YOUR TASK
Does the newsgroup post agree with each of these statements? Reply yes or no to each, and quote the words of the post that decide it.
(a) McLaren could see what Verstappen was going to do before making their choice.
(b) Ocon's stop took longer than normal because of a penalty.
(c) The imposed maximum stint length was 30 laps.
(SOURCE EXTRACT begins)
From Newsgroup: rec.autos.sport.f1
On 2025-12-02 10:43, Martin Harran wrote:
On Mon, 1 Dec 2025 19:18:33 -0800, Alan <nuh-uh@nope.com> wrote:
[...]
If McLaren hadn't screwed up on strategy...
I struggle to understand how they did that. If you're in the lead and
your main threat does something different, surely the reaction should
be to cover it.
But it doesn't work that way.
Because they were in the lead, McLaren had to make their choice about
what to do behind the safety care BEFORE they could see what Verstappen
was going to do.
And because everyone else behind Verstappen then pitted, he got to keep
really good track position.
If the McLarens had then pitted on the subsequent lap, they would have
come out somewhere around 5 seconds ahead of where the only other car
not to pit at the first opportunity did.
That would be Ocon, whose stop was 5 seconds longer than normal for a
penalty.
Even accounting for that difference, pitting on the second lap behind
the safety would have put both McLarens pretty close to dead last
(except for Ocon of course).
No: once they decided not to pit on the first opportunity, pitting
behind the safety car was no longer an option; not at a track where
passing is as difficult as it was during this event.
The mistake was not having it in the game plan that if you got a safety
car after 7 laps were completed...
(i.e. When stopping with a 25 lap imposed maximum stint length would no
longer force you into a mandatory third stop)
...you would always pit.
(SOURCE EXTRACT ends)
(RECORDS SHOWN begins)
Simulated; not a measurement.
{"formula": "CsPuBr6", "space_group": "R-3m", "property": "electric field gradients and quadrupole couplings", "method": {"name": "r²SCAN+U (U = 1 eV on Pu)", "program": "dft", "known_error": "In our tests on 74 crystals, none a known magnet or with a U, 83 quadrupole couplings lay typically 10% from the measured ones, but small ones can be far off, and in four salts with nearly degenerate d orbitals Fe's Mössbauer splittings were mostly 1.6 to 3 times too large."}, "notes": ["The gradients are for atoms at rest. Vzz is the tensor's principal value of largest size. A coupling is the size of eQVzz/h, for the isotope's tabulated quadrupole moment Q (Stone, IAEA, INDC(NDS)-0833, 2021).", "Spin–orbit coupling is left out, which can move the gradients at and beside Pu. In our tests it moved some heavy elements' by next to nothing, and Bi's in Bi₂Se₃ by over half.", "The remaining notes are on the crystal's structure and ground state.", "r²SCAN+U can choose the wrong magnetic order, or give one to a crystal that really has none."], "caution": "The crystal's structure or ground state is in some doubt; see the notes after the results.", "values": {"sites": {"Cs": {"Vzz_1e21_V_per_m2": -1.7, "asymmetry": 0.02, "isotope": "133Cs", "quadrupole_coupling_size_MHz": 0.141, "highest_NQR_line_MHz": 0.03}, "Pu": {"Vzz_1e21_V_per_m2": null}, "Br": {"Vzz_1e21_V_per_m2": 21.1, "asymmetry": 0.19, "Vzz_axis": "towards a neighbouring Pu", "isotope": "79Br", "quadrupole_coupling_size_MHz": 158, "highest_NQR_line_MHz": 79.4}}}, "structure": {"cell": {"a": 10.629, "c": 9.539}, "sites": [["Cs", "3a", 0, 0, 0], ["Pu", "3b", 0, 0, 0.5], ["Br", "18h", 0.1186, 0.8814, 0.665]], "relaxed_in": "r²SCAN+U (U = 1 eV on Pu)", "starting_structure": "a calculated one from the Alexandria database"}, "ground_state": {"method": "r²SCAN+U", "program": "dft", "energy_above_hull_meV_per_atom": 96, "magnetic_order": "antiferromagnetic"}, "notes_on_the_results": {"notes": ["In 10²¹ V/m², Vzz comes out as −0.56 (asymmetry 0.71) at Pu. That isn't given as a value, since the f shell may be partly filled, and this calculation can't be relied on for which of its orbitals are filled.", "By Löwdin's projections, Br's p orbital along the axis of Vzz holds 1.60 electrons, and the two across it 1.80 each on average. These counts move charge from anions to cations, so they compare only between sites with like neighbours, and to about 0.03 electron. In our tests an imbalance of under 0.2 electron followed the gradient poorly.", "The gradients are those of the magnetic state, whose order, uneven filling of the orbitals or slight distortion can give a site a gradient or an asymmetry that the structure's symmetry forbids. Where it makes a site's atoms differ, the largest is given. Vzz runs from +20.5 to +21.1 at Br. An NQR line leaves out the hyperfine field of that order, which would split it.", "The remaining notes are on the crystal's structure and ground state.", "The ground state's moments on plutonium are the spins alone, without the orbital moments that spin–orbit coupling brings. The real moments on plutonium, and their order, may be quite different, or they may vanish.", "In its magnetic order, a distortion strains the crystal by up to 0.2% and shifts atoms by up to 0.01 Å, which is averaged out in the structure that is given.", "The electrons with a U may settle in several states, and this is the lowest that a search found in this cell."]}, "run_times": {"this_property": ["r²SCAN+U single point with electric field gradients (16 atoms, 72 k-points, spin-polarised): 29 s on 16 vCPUs (Intel Xeon).", "r²SCAN+U single point (16 atoms, 72 k-points, spin-polarised): 35 s on 16 vCPUs (Intel Xeon).", "Together these used 17 vCPU-minutes."]}}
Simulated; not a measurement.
{"formula": "Ba3Pt2Zn2As4", "space_group": "P-3m1", "property": "electric field gradients and quadrupole couplings", "method": {"name": "r²SCAN+rVV10", "program": "dft", "known_error": "In our tests on 74 crystals, 83 quadrupole couplings of various elements lay typically 10% from the measured ones, and within 25% four times in five, though small ones can be far off."}, "notes": ["The gradients are for atoms at rest. Vzz is the tensor's principal value of largest size. A coupling is the size of eQVzz/h, for the isotope's tabulated quadrupole moment Q (Stone, IAEA, INDC(NDS)-0833, 2021). A site's number counts its element's sites in the structure's order.", "Spin–orbit coupling is left out, which can move the gradients at and beside Pt. In our tests it moved some heavy elements' by next to nothing, and Bi's in Bi₂Se₃ by over half."], "caution": "Some of these results are doubtful; see the notes after them.", "values": {"sites": {"Ba1": {"Vzz_1e21_V_per_m2": -9.64, "asymmetry": 0.0, "isotope": "137Ba", "quadrupole_coupling_size_MHz": 55.0, "highest_NQR_line_MHz": 27.5}, "Ba2": {"Vzz_1e21_V_per_m2": -7.18, "asymmetry": 0.0, "isotope": "137Ba", "quadrupole_coupling_size_MHz": 41.0, "highest_NQR_line_MHz": 20.5}, "Pt": {"Vzz_1e21_V_per_m2": null}, "Zn": {"Vzz_1e21_V_per_m2": -0.05, "asymmetry": 0.0, "isotope": "67Zn", "quadrupole_coupling_size_MHz": 0.138, "highest_NQR_line_MHz": 0.041}, "As1": {"Vzz_1e21_V_per_m2": -4.31, "asymmetry": 0.0, "Vzz_axis": "along c (towards a neighbouring Zn)", "isotope": "75As", "quadrupole_coupling_size_MHz": 32.4, "highest_NQR_line_MHz": 16.2}, "As2": {"Vzz_1e21_V_per_m2": -13.3, "asymmetry": 0.0, "Vzz_axis": "along c", "isotope": "75As", "quadrupole_coupling_size_MHz": 100, "highest_NQR_line_MHz": 50.0}}}, "structure": {"cell": {"a": 4.292, "c": 17.128}, "sites": [["Ba", "1a", 0, 0, 0], ["Ba", "2c", 0, 0, 0.28], ["Pt", "2d", "1/3", "2/3", 0.1397], ["Zn", "2d", "1/3", "2/3", 0.555], ["As", "2d", "1/3", "2/3", 0.405], ["As", "2d", "1/3", "2/3", 0.8593]], "relaxed_in": "r²SCAN+rVV10", "starting_structure": "a calculated one, made by putting other elements into a structure from the Materials Project or the Crystallography Open Database and relaxing it with the learned potential PET-OMat"}, "ground_state": {"method": "r²SCAN+rVV10", "program": "dft", "energy_above_hull_meV_per_atom": 39, "magnetic_order": "none"}, "notes_on_the_results": {"notes": ["In 10²¹ V/m², Vzz comes out as +21.9 (asymmetry 0.00) at Pt. That isn't given as a value, since it's what is left of large parts that cancel, on which our codes have disagreed.", "By Löwdin's projections, As1's p orbital along the axis of Vzz holds 1.51 electrons, and the two across it 1.46 each on average; As2's p orbital along the axis of Vzz holds 1.39 electrons, and the two across it 1.17 each on average. These counts move charge from anions to cations, so they compare only between sites with like neighbours, and to about 0.03 electron. In our tests such counts followed large changes of a gradient, but not always those of about 10%.", "At Ba1, Ba2 and Zn, a coarser mesh of k-points may change the gradient by up to a quarter, or by 0.04 × 10²¹ V/m² where it is small."]}, "run_times": {"this_property": ["r²SCAN+rVV10 single point with electric field gradients, 2 runs (11 atoms): 12 s (441 k-points) and 36 s (900 k-points) on 16 vCPUs (Intel Xeon).", "r²SCAN+rVV10 single point (11 atoms, 441 k-points): 10 s on 16 vCPUs (AMD EPYC).", "Together these used 15 vCPU-minutes."]}}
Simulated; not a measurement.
{"formula": "Zr2FeRh", "space_group": "P4/mmm", "property": "magnetic ground state among collinear orders", "method": {"name": "r²SCAN", "program": "dft", "known_error": "On metals of V to Ni other than oxides and halides in our tests, it told rightly whether a magnet has a net moment or is an antiferromagnet in 82 of 96, made strong magnets' net moments 14% too large on average, and gave moments to 13 of 22 that have no magnetic order. Its competing phases and elements may have used any of our builds. Put on one zero, their energies agreed within 0.13 meV per atom in nine of ten, but about one magnetic run in fifty ended in another state."}, "notes": ["The moments are spins alone, and a site's is that within a sphere whose radius is about 0.4 of its atom's shortest bond.", "The polarisation is averaged over about 0.1 eV.", "Moments that are too large can reverse the polarisation's sign, as they do in iron.", "r²SCAN puts the magnetic metals Cr, Fe and Co too low in energy beside many of their compounds, so one that has been made can seem unstable, most of all where that element is among its competing phases.", "In our tests r²SCAN made most magnetic metals' net moments too large, a few by over half. A weak moment can be several times too large, and even a large one may not be real."], "caution": "Some of these results are doubtful; see the notes after them.", "values": {"magnetic_order": "ferromagnetic", "kind_of_order_is_decided_in_this_method": true, "net_moment_μB_per_formula_unit": 0.85, "magnetisation_T": 0.15, "site_moments_μB": {"Zr": -0.26, "Fe": 1.79, "Rh": 0.05}, "spin_polarisation_at_fermi_level_percent": 46, "list_of_orders": [{"order": "parallel spins", "energy_meV_per_magnetic_atom": 0}, {"order": "spins opposed in none of the Fe–Fe pairs at 3.24 Å, none at 4.58 Å and half at 6.50 Å", "energy_meV_per_magnetic_atom": 17.7}, {"order": "spins opposed in none of the Fe–Fe pairs at 3.24 Å, none at 4.58 Å and all at 6.50 Å", "energy_meV_per_magnetic_atom": 51}, {"order": "spins opposed in half of the Fe–Fe pairs at 3.24 Å, all at 4.58 Å and none at 6.50 Å", "energy_meV_per_magnetic_atom": 90}, {"order": "spins opposed in all of the Fe–Fe pairs at 3.24 Å, none at 4.58 Å and none at 6.50 Å", "energy_meV_per_magnetic_atom": 176}]}, "structure": {"cell": {"a": 3.236, "c": 6.501}, "sites": [["Zr", "2g", 0, 0, 0.2412], ["Fe", "1c", 0.5, 0.5, 0], ["Rh", "1d", 0.5, 0.5, 0.5]], "relaxed_in": "r²SCAN", "starting_structure": "a guess, made by putting other elements into a known structure and scaling its cell"}, "ground_state": {"method": "r²SCAN", "program": "dft", "energy_above_hull_meV_per_atom": 45}, "notes_on_the_results": {"notes": ["By their coarse meshes of k-points, the list's energies can be several meV off.", "The opposed moments on Zr are too small to count in the order's name, and over 0.5 μB they would make it ferrimagnetic.", "This is the lowest state found from 13 collinear starts. The list's distances and energies, per Fe, are from rougher runs with fewer k-points, on the structure relaxed from parallel spins. With the two compared states relaxed and with the full k-points, the best other state lies 15.9 meV per Fe higher. The best other state turns over less often than the simplest orders do, as with two layers up and two down, or unevenly, as with one spin in four. Against parallel spins, the lowest of the simplest lies at +50 meV per Fe with the full k-points. The list leaves out further states, from +125 up."]}}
(RECORDS SHOWN ends)
SOLUTION FOR THIS PROBLEM
(a) No: "McLaren had to make their choice about what to do behind the safety care BEFORE they could see what Verstappen was going to do"
(b) Yes: "Ocon, whose stop was 5 seconds longer than normal for a penalty"
(c) No: "a 25 lap imposed maximum stint length"